Why Everyone Needs to be Responsible for the Customer Experience

As we mark CXDay (Customer Experience Day) at Hallmark Business Connections, we celebrate the employees who concentrate on putting the customer at the center of our operations every day, an approach that figures prominently in the article below by Micah Solomon, customer service consultant and author. I am delighted to bring Micah’s voice to our blog this CXDay.
Question: who should be responsible for the customer experience at your company (or at your department, or in your division)?
Before you answer, a warning: How you answer this question can make or break you as an organization.
Here is my answer. It’s kind of a hard line, but it’s the only answer that makes sense.
Make everyone responsible for the customer experience. Responsible for handling complaints. For suggesting improvements in your processes. For maintaining the customer-friendly processes you already have. If you don’t, you will find the actual responsibility for the customer experience at your company devolves quickly “no one” or possibly to a few overachieving people whom you’re setting up for inevitable burnout.

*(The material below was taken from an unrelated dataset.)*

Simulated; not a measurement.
{"formula": "MoP2O7", "space_group": "P2_1", "property": "electric field gradients and quadrupole couplings", "method": {"name": "r²SCAN+U (U = 2.7 eV on Mo)", "program": "dft", "known_error": "In our tests on 74 crystals, none a known magnet or with a U, 83 quadrupole couplings lay typically 10% from the measured ones, but small ones can be far off, and in four salts with nearly degenerate d orbitals Fe's Mössbauer splittings were mostly 1.6 to 3 times too large."}, "notes": ["The gradients are for atoms at rest. Vzz is the tensor's principal value of largest size. A coupling is the size of eQVzz/h, for the isotope's tabulated quadrupole moment Q (Stone, IAEA, INDC(NDS)-0833, 2021). A site's number counts its element's sites in the structure's order.", "The gradients are those of the magnetic state, whose order, uneven filling of the orbitals or slight distortion can give a site a gradient or an asymmetry that the structure's symmetry forbids. Where it makes a site's atoms differ, the largest is given. An NQR line leaves out the hyperfine field of that order, which would split it.", "The remaining notes are on the crystal's structure and ground state.", "The gap in r²SCAN+U may be too narrow, but a U on Mo or W can also open a gap in a crystal that is really a metal.", "r²SCAN+U can choose the wrong magnetic order, or give one to a crystal that really has none."], "caution": "The crystal's structure or ground state is in some doubt; see the notes after the results.", "values": {"sites": {"Mo": {"Vzz_1e21_V_per_m2": -12.6, "asymmetry": 0.08, "isotope": "95Mo", "quadrupole_coupling_size_MHz": 6.72, "highest_NQR_line_MHz": 2.01}, "P1": {"Vzz_1e21_V_per_m2": 4.85, "asymmetry": 0.56}, "P2": {"Vzz_1e21_V_per_m2": 4.67, "asymmetry": 0.46}, "O1": {"Vzz_1e21_V_per_m2": 10.5, "asymmetry": 0.12, "Vzz_axis": "towards a neighbouring P", "isotope": "17O", "quadrupole_coupling_size_MHz": 6.48, "highest_NQR_line_MHz": 1.94}, "O2": {"Vzz_1e21_V_per_m2": 10.0, "asymmetry": 0.11, "Vzz_axis": "towards a neighbouring P", "isotope": "17O", "quadrupole_coupling_size_MHz": 6.2, "highest_NQR_line_MHz": 1.86}, "O3": {"Vzz_1e21_V_per_m2": 10.8, "asymmetry": 0.14, "Vzz_axis": "towards a neighbouring P", "isotope": "17O", "quadrupole_coupling_size_MHz": 6.69, "highest_NQR_line_MHz": 2.0}, "O4": {"Vzz_1e21_V_per_m2": 9.7, "asymmetry": 0.32, "Vzz_axis": "at 15° to its shortest bond (to P)", "isotope": "17O", "quadrupole_coupling_size_MHz": 6.01, "highest_NQR_line_MHz": 1.77}, "O5": {"Vzz_1e21_V_per_m2": 13.2, "asymmetry": 0.43, "Vzz_axis": "at 26° to its shortest bond (to P)", "isotope": "17O", "quadrupole_coupling_size_MHz": 8.18, "highest_NQR_line_MHz": 2.37}, "O6": {"Vzz_1e21_V_per_m2": 9.73, "asymmetry": 0.09, "Vzz_axis": "at 13° to its shortest bond (to P)", "isotope": "17O", "quadrupole_coupling_size_MHz": 6.02, "highest_NQR_line_MHz": 1.8}, "O7": {"Vzz_1e21_V_per_m2": 9.64, "asymmetry": 0.13, "Vzz_axis": "towards a neighbouring P", "isotope": "17O", "quadrupole_coupling_size_MHz": 5.97, "highest_NQR_line_MHz": 1.78}}}, "structure": {"cell": {"a": 4.915, "b": 8.325, "c": 7.037, "beta": 106.54}, "sites": [["Mo", "2a", 0.2193, 0, 0.2286], ["P", "2a", 0.237, 0.7367, 0.6118], ["P", "2a", 0.3846, 0.3108, 0.0025], ["O", "2a", -0.0091, 0.6802, 0.685], ["O", "2a", 0.1466, 0.4336, 0.9622], ["O", "2a", 0.1379, 0.8386, 0.4303], ["O", "2a", 0.2856, 0.1396, 0.0042], ["O", "2a", 0.4243, 0.854, 0.7795], ["O", "2a", 0.4258, 0.5948, 0.5901], ["O", "2a", 0.4336, 0.827, 0.1401]], "relaxed_in": "r²SCAN+U (U = 2.7 eV on Mo)", "starting_structure": "a calculated one from the Alexandria database"}, "ground_state": {"method": "r²SCAN+U", "program": "dft", "energy_above_hull_meV_per_atom": 0, "magnetic_order": "ferromagnetic"}, "notes_on_the_results": {"notes": ["By Löwdin's projections, O1's p orbital along the axis of Vzz holds 1.54 electrons, and the two across it 1.78 each on average; O3's p orbital along the axis of Vzz holds 1.54 electrons, and the two across it 1.79 each on average; O5's p orbital along the axis of Vzz holds 1.48 electrons, and the two across it 1.80 each on average. These counts move charge from anions to cations, so they compare only between sites with like neighbours, and to about 0.03 electron. In our tests such counts followed large changes of a gradient, but not always those of about 10%.", "The remaining notes are on the crystal's structure and ground state.", "The electrons with a U may settle in several states, and this is the lowest that a search found in this cell."]}, "run_times": {"this_property": ["r²SCAN+U single point with electric field gradients (20 atoms, 160 k-points, spin-polarised): 42 s on 16 vCPUs (AMD EPYC).", "r²SCAN+U single point (20 atoms, 160 k-points, spin-polarised): 50 s on 16 vCPUs (AMD EPYC).", "Together these used 25 vCPU-minutes."]}}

The picture of customer service we need to get out of our heads — and out of our businesses — is the old, compartmentalized version: an isolated clerk on an upper floor of a venerable department store, or the employees who answer the phone, respond to social media, live chat and email from customers.
Instead, teach Joan in Sales and Jeff in Shipping how they themselves can initiate a service recovery. Jeff may not be the right person ultimately to fix the problem, but if he encounters an unsatisfied customer, he needs to know how to do more than say ‘‘I can’t help you, I’m just in sales.’’ Even Dale, who writes the code for changes to the ERP system, should be empowered to ward off problems before they occur. Many of the downstream problems that customers encounter are the results of employees who were technically getting the job done, but weren’t doing it with an eye toward the desired customer experience.
Now, take it a step farther. What if every employee approached their job as an opportunity to delight customers, putting the customer at the center of the employee’s work, rather than treating the customer as an afterthought? This changes the focus changes from the work to the customer, and it’s more motivating to serve a customer than to serve a list of perhaps mundane tasks prescribed by your company.
Employees will feel better about themselves and your company, customers will feel better about their experience and that results in more loyalty and revenue. Everybody wins.